MacGougan at Large
Notes on a Trip to Québec City - 2
The Iconic Hotel
Some cities are known to the world by a single, unmistakable structure. If you see the Eiffel Tower or the Leaning Tower or the Space Needle or the Gateway Arch, you know what city you’re looking at.
Québec City is known for a big, castle-like hotel called the Château Frontenac. It was originally built by the Canadian Pacific railroad company in the 1890s and has been added to several times since. The architecture was modeled on the châteaux of the Loire Valley in France.
It claims to be the hotel in all the world that appears most often in social media photographs - and I don’t doubt it. I took a couple of hundred pictures during our stay in the city. The Frontenac has a starring role in maybe a third of them.
In another third of them, it’s looking over the shoulder of - and shamelessly stealing attention away from - whatever I else I was photographing.

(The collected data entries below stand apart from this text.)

DFT results

Experiment gives Ag3 O4 P1 (P-43n) a volume of 13.68 Å³/atom (diffraction). When Ag3 O4 P1 [P-43m, No. 215] is calculated with MACE-MPA-0 (machine-learned potential), the V/N is 15 A^3/atom.

When intermetallic Hf5RhRu4 [P4/mmm, No. 123] is calculated with PET-OMat-S (machine-learned potential), the V/N is 17 A^3/atom.

When LiAlSiGeO6 [P2] is calculated with LAK, the V/N is 14 A^3/atom.

We ran GGA-PBEsol on Ir8 S7 Te5 [P1, No. 1] (-1.2% biaxial strain parallel to (001)) and found that its V/N is 18 A^3/atom.

We ran GGA-PBEsol on intermetallic Mg3HfTi2Ni6 [Cmmm, No. 65] and found that its V/N is 14 A^3/atom.

When Ta2Nb7 [C2/m] is calculated with GGA-PBEsol, the V/N is 18 A^3/atom.

When Co2 Ga1 Hf2 In1 Ir2 [P-4m2, No. 115] (+2% biaxial strain parallel to (001)) is calculated with GGA-PBEsol, the V/N is 16 A^3/atom.

When Pd3Te8 [R-3] (+2.4% uniaxial strain along [0001]) is calculated with PET-OMAD-S (machine-learned potential), the V/N is 25 A^3/atom.

When C1 Si1 Ti1 W1 [R3m, No. 160] is calculated with GGA-PBEsol, the V/N is 13 A^3/atom.

When intermetallic Mn5Co2Ni5 [C2/m, No. 12] is calculated with GGA-PBEsol (remark: doubtful), the V/N is 11 A^3/atom.

When intermetallic Ru7Al3 [C2/m, No. 12] is calculated with GGA-PBEsol, the V/N is 13 A^3/atom.

When intermetallic Li7Ag2 [P-31m, No. 162] is calculated with GGA-PBEsol, the V/N is 17 A^3/atom.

Calculated properties

r2SCAN+SOC run on TeV3 in Pm-3m finished: volume = 15.0 A^3/atom
DFT-PBEsol run on In2Al5As4Bi3 in R3m finished: elastic modulus C44 = 19.28 GPa, ν_VRH = 0.309, polycrystalline longitudinal sound velocity = 3.878 km/s, transverse elastic wave velocity in the polycrystal = 2.038 km/s, θD^el = 223.5 K
vdW-DF2 run on Se2Sn in I-42d, uniaxial [110] strain of -4.5%, laterally clamped (remark: doubtful: it relaxed to a cell whose proportions differ from the given one's by over 8%) finished: calculated VBM–CBM gap = 0.54 eV [experimental value: unstrained Se2Sn (P-3m1): band gap 1.0 eV]
CAM-B3LYP run on CsKSb2SSe3 in P1, -2.25% biaxial strain in the (001) plane finished: calculated VBM–CBM gap = 4.82 eV
DFT-PBEsol run on InMg2Rh3 in Cmmm finished: lowest optical phonon frequency at Γ (imaginary shown as negative) = 79.41 cm^-1
HSEsol run on AlInTe2 in Cm finished: average DOS within approximately ±0.4 eV of the Fermi level = 0.186 states/eV per atom
MACE-MPA-0 (machine-learned potential) run on Br6MgRbSc in P312 finished: bulk modulus = 11 GPa
LAK run on BaO3Sr3 in R3m finished: volume = 28.4 A^3/atom
DFT-r2SCAN run on GaGeTaZn in I-4m2 finished: formation enthalpy = -0.06 eV/atom
DFT-PBEsol run on Cd3MgS2Te2 in R3m finished: bulk modulus = 47 GPa
PET-OMAD-S (machine-learned potential) run on As3In6NP2 in P3m1, +2% isotropic strain within the (0001) plane finished: volume = 25.7 A^3/atom
TM run on ZrPtS3Se in Cm (remark: doubtful: it includes the strain energy of another functional's geometry) finished: formation enthalpy = -0.92 eV/atom
DFT-PBEsol run on Ag4AsCuGa in P4/mmm finished: volume = 16.9 A^3/atom
WC run on FeRuSc2 in P4/mmm (remark: doubtful) finished: average Fermi velocity = 2.941 10⁵ m/s
DFT-HSE06 run on CdMg2SeTe3Zn in Amm2 finished: transverse elastic wave velocity in the polycrystal = 1.881 km/s, θD^el = 199.5 K
HISS+SOC run on CdSn2Se2Te in P3m1, +3% biaxial strain in the (0001) plane, other dimensions held finished: calculated VBM–CBM gap = 0.58 eV
PET-MAD-S 1.6 (machine-learned potential) run on As2BGa3N2 in Cm finished: polycrystalline shear modulus in the Voigt-Reuss-Hill approximation = 66.84 GPa, Hill-averaged Young's modulus = 168.1 GPa, ν_VRH = 0.258, polycrystalline longitudinal sound velocity = 6.017 km/s, transverse elastic wave velocity in the polycrystal = 3.437 km/s, θD^el = 465.3 K
RS-DDH run on BrCl3KRbTl2 in Pm finished: calculated VBM–CBM gap = 5.65 eV
DFT-r2SCAN run on Ba2Bi2O2Se3 in C2/m finished: formation enthalpy = -1.71 eV/atom
Tersoff (force field) run on zinc-blende GeSi, +2.4% [001]/[110] shear strain (remark: without LO-TO splitting) finished: highest phonon wavenumber at q = 0 (without LO–TO splitting) = 452 cm^-1 [experimental value: Si0.5Ge0.5 (diamond-type random alloy, Fd-3m): highest zone-centre phonon 490 cm⁻¹ (film, 300 K, Raman scattering)]
DFT-r2SCAN run on LaO4Ta in Cmc2_1, +3% biaxial strain in (100), no Poisson relaxation (remark: without LO-TO splitting) finished: highest phonon wavenumber at q = 0 (without LO–TO splitting) = 810 cm^-1 [experimental value: unstrained LaO4Ta (P21/c): highest zone-centre phonon 832 cm⁻¹ (polycrystal, 97.5% dense, infrared reflectivity fit)]
DFT-r2SCAN run on CuHfPtZn in F-43m (remark: without LO-TO splitting) finished: highest phonon wavenumber at q = 0 (without LO–TO splitting) = 166 cm^-1
DFT-PBEsol run on Ti5Ta in Cmmm (remark: without LO-TO splitting) finished: highest phonon wavenumber at q = 0 (without LO–TO splitting) = 229 cm^-1
BLYP run on CuHfPdSn in F-43m (remark: without LO-TO splitting) finished: highest phonon wavenumber at q = 0 (without LO–TO splitting) = 123 cm^-1
AM05 run on C5Si2TiV2 in P3m1 finished: average DOS within approximately ±0.2 eV of the Fermi level = 0.493 states/eV per atom
DFT-r2SCAN run on ZrCo2Sb2 in I4/mmm finished: density ρ = 8.386 g/cc, mean nearest-neighbour distance = 2.578 Å, unit-cell parameter a = 4.048 Å, lattice constant c = 10.94 Å, average distance from the Sb site to its 5 nearest neighbors = 2.500 Å
r2SCAN+D3(BJ) run on C2Ta2Zr in Immm finished: calculated VBM–CBM gap = 0.00 eV
DFT-r2SCAN run on S2Se3Sr6Te in C2/m (remark: without LO-TO splitting) finished: highest phonon wavenumber at q = 0 (without LO–TO splitting) = 206 cm^-1
vdW-DF3-opt2 run on C3GeSi4 in I-42m, uniaxial strain ε = -0.5% along [110] finished: volume = 12.6 A^3/atom
DFT-r2SCAN run on AgGa3As2Te2 in P-4m2 finished: lowest optical phonon frequency at Γ (imaginary shown as negative) = 25.74 cm^-1
PET-OMat-S (machine-learned potential) run on PdIn2 in I4/mcm (remark: without LO-TO splitting) finished: highest phonon wavenumber at q = 0 (without LO–TO splitting) = 175 cm^-1
r2SCAN+D3(BJ) run on Ga2SeS in R3m, +1% uniaxial strain along [1-100], other dimensions held (remark: without LO-TO splitting) finished: highest phonon wavenumber at q = 0 (without LO–TO splitting) = 346 cm^-1 [experimental value: unstrained GaSe0.5S0.5 (alloy, layered hexagonal, P63/mmc): highest zone-centre phonon 340 cm⁻¹ (Raman spectroscopy)]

Any wide view of the city is inevitably going to be anchored by the hotel.
Want a souvenir of your visit? Maybe a tree ornament.
Or a snow globe.
Or a model.
It makes you wonder how people living there before the 1890s even knew that they were in Québec City.









The chateau is a unique hotel, indeed. I have stayed there several times, starting with my high school’s French club trip there.
My husband and I spent our honeymoon and 25th anniversary there.some interesting features I have learned about the place…
It was built as part of several other hotels across Canada as part of the railroad expansion west. There are other similar grand hotels across Canada.
Another interesting feature… we took a guided tour of the building. There is one hallway that borders a street. The street has a curve… so does the hallway, and building!
Just a beautiful city. Tres bien!
What’s going on with all those umbrellas?